Step outside and go left (east) through this pleasantly scruffy, (relatively) edgy, neighbourhood for trendy bars and cafes, small galleries, designer shops, 50s antiques and, weirdly, a number of places selling jackets for dogs. Hours of fun.
But you don’t even need to roll out of bed for full-on cultural immersion. As well as two suites, the hotel has 37 artist-designed rooms, each from the Parlour of Twilight to Teen Queen, distinctive, inspired and wittily themed down to the last detail for slow-release delights. For example, in Canadiana, all books on the shelf are by Canadian authors, while in Chinoiserie, close inspection of what looks to be traditional wallpaper reveals that Toronto landmarks along with hotel staff and regulars have been worked into the pattern. All rooms can be previewed and booked online, or you can leave it to the friendly front desk staff to size you up and allocate something appropriate and then spend hours analysing why they put you in something that looks like a bordello.
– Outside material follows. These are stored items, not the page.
Surrogate-model predictions

With ML-estimated r²SCAN+rVV10, we obtain for the Mg(0001)/Pb2ZrTiO6(100) [perovskite (110)] interface (remark: this method failed a lab check: work of separation) a work of separation W_sep of 1.8 J m⁻². With ML-estimated r²SCAN+rVV10, we obtain for the Ti8C5(01-15)/Ti2GaN(0001) interface a work of separation W_sep of 3.9 J m⁻². With ML-estimated r²SCAN+rVV10, we obtain for the GaP(110)/AlInP2(112) [zincblende (110)] interface a work of separation W_sep of 2 J m⁻². Calculations on the IrGe(001)/YGe3(010) interface with ML-estimated r²SCAN+rVV10 yield a work of separation W_sep of 2.7 J m⁻². Calculations on In(101)/CrB-structured TaB(111) with ML-estimated r²SCAN+rVV10 (remark: this method has passed no lab check, and failed one on pairs that react) yield a work of separation W_sep of 2.4 J m⁻². Calculations on Be(0001)/Si-ended A15-structured V3Si(111) with ML-estimated r²SCAN+rVV10 (remark: this method has passed no lab check, and failed one on pairs that react) yield a work of separation W_sep of 3.3 J m⁻². With ML-estimated r²SCAN+rVV10, we obtain for Fm-3m ScAs(100) on Pnma Sb2S3(100) (remark: this method failed a lab check: work of separation) a work of separation W_sep of 0.5 J m⁻². Calculations on Ccce AuSn4(010) on P6/mmm YB2(10-11) with ML-estimated r²SCAN+rVV10 yield a work of separation W_sep of 1.9 J m⁻².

Neither calculated nor measured, every value below is a machine-learned model's estimate of what the named method would find. Some random noise has been added.

Property: minimum segregation energy (interface minus semiconductor interior, at the most favourable site); system: the Al-on-Si substitution at the boundary between Si (001) and a film of Pt₂Ge (remark: an idealized interface); surrogate r²SCAN value: -1.66 eV.
The value we adopt for the surrogate r²SCAN interface segregation energy (lowest-energy interface site minus semiconductor bulk site) of the Mo₂C/Si (110) interface with a single Sn atom replacing Si (remark: an idealized interface) is -0.27 eV.
For a system consisting of a single Co interstitial sitting between the Y₅Sn₃ (relaxed from COD 1527516) film and the Si (001) surface (remark: an idealized interface), the surrogate r²SCAN segregation energy (negative when the best interface site is more stable than a site inside the semiconductor) is about -2.1 eV.
At the surrogate r²SCAN level, the segregation energy (minimum dopant energy over interface sites minus its energy within the semiconductor) for a single N interstitial at the boundary between Si (001) and a film of Nb₃Ge (A15) (remark: an idealized interface) is about -2.24 eV.
Next is S at an interstitial site in the interfacial region of Ti₃Pt₅/Si (111) (remark: an idealized interface), where surrogate r²SCAN puts the interface segregation energy at -1.7 eV.
Next is As at a site normally held by Si where Cd meets Si (111) (remark: an idealized interface), where surrogate r²SCAN puts the segregation energy (final minus initial energy as the dopant leaves the semiconductor interior for the best interface site) at about -1.2 eV.
In surrogate r²SCAN, the interface segregation energy (lowest-energy interface site minus semiconductor bulk site) associated with one Sb atom in place of a host Si atom placed at the a-In₀.₈Nb₀.₂O₁.₇-on-Si (001) interface (remark: an idealized interface; a learned potential made the glass) is about -1.0 eV.
The dopant segregation energy for an extra H atom between lattice sites at the plane of contact between a-Ta₀.₈B₀.₂O₂.₃ and Si₃Ge (001) (remark: an idealized interface; a learned potential made the glass), according to surrogate r²SCAN, is -1.6 eV.
Surrogate r²SCAN interfacial segregation energy (energy at the preferred interface site, taking the semiconductor interior as zero) for vanadium at an interstitial site at the interface that SiGe (110) forms with HfSi (remark: an idealized interface): -2.43 eV.
Note: every value here is a machine-learned estimate of the named method's result; none was calculated or measured. Some random noise has been added.

The surrogate hybrid DFT (HSE06) result for the binding energy (neutral pair from neutral constituents, positive means attraction) of substitutional Sc neighboring a Fe interstitial in diamond cubic Si is 1.8 eV.
In the surrogate hybrid DFT (HSE06) description of the (H(i)–C(i)) defect complex in cubic scandium sesquioxide, the complex binding energy (> 0 is attractive) for neutral defects is 3.4 eV.
For the W–vacancy complex (W_Zn–V_Se) in ZnSe, the binding energy E_b (neutral pair from neutral constituents, positive means attraction) at the surrogate hybrid DFT (HSE06) level of theory is about 1.2 eV.
Question: For the rhenium–chromium complex (Re<sub>Sc</sub>–Cr<sub>i</sub>) in cubic scandium oxide (Ia-3, cubic), what is the binding energy (positive if they attract) (between neutral defects) in surrogate hybrid DFT (HSE06)? Answer: about 1.58 eV.
The separation energy per unit area (after relaxation, impurity kept on the side that minimizes the energy) for an overlayer of Pb (001) on Pd$_{2}$Si (10-11) with 11.7 N atoms per square nanometre at the buried interface (remark: not checked against measurements), according to surrogate DFT (r2SCAN), is 0.0 J m-2.
Evaluating the energy of segregation (dopant at the optimal interface site minus dopant in the semiconductor) for substitutional Se at the plane of contact between Mg (hcp) and Si (110) (remark: an idealized interface) with surrogate DFT (r2SCAN) gives -2.4 eV.
In this work, the binding energy (positive if they attract) (between neutral defects) for P on O's site next to interstitial Mn in HfO2 (Pca21) at the surrogate hybrid DFT (HSE06) level is 4.1 eV.
The pair binding energy (neutral pair from neutral constituents, > 0 is attractive) that surrogate hybrid DFT (HSE06) assigns to a defect pair of a vacancy on the Ge sublattice and Cd substituting for Ge (V_Ge–Cd_Ge) in zinc-blende GeSi (compositionally ordered alloy) is 2.2 eV.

1214 Queen Street West; http://www.gladstonehotel.com, tel +1 416 531 4635;
213 Carlton – Toronto Townhouse B&B As a glance from any ultramodern Toronto glass tower will tell you, much of the city is made up of two-storey houses time left behind, arranged in old-fashioned homely fashion on neighbourhood grids. Hence it’s possible to step out from the newly-opened Frank Gehry redesigned Art Gallery of Ontario, and into a tableau of picket-fenced family life in the heart of Downtown.
Each neighbourhood comes with its own food, atmosphere and to a large extent, language. The Toronto Townhouse’s neighbourhood is Cabbagetown, on Downtown’s east side, named for the cabbages planted in yards by early Irish immigrants during the depression, but don’t let that put you off. Having endured a period of indubitable seediness, the area is officially designated ‘historic’ and ‘up and coming’ which for visitors translates as cheap, interesting, thick with artsy, vintage shops, wine bars and good, small, restaurants among the discount stores and drop-in centres, plus local festivals and events.
It apparently has the largest concentration of Victorian housing in North America, and the B&B itself is a beautifully renovated heritage home, with large rooms, quirky corners, decks, garden, mod cons, wi-fi and a super-friendly host, Tan. Interrogation of other guests over a hearty stack of pancakes reveals that many are regulars and rightly regard the Townhouse as home from home.
For all the relative tranquility, this is handy for subways and streetcars to all downtown locations, most of which are (winter blizzards, summer heat waves allowing) walkable.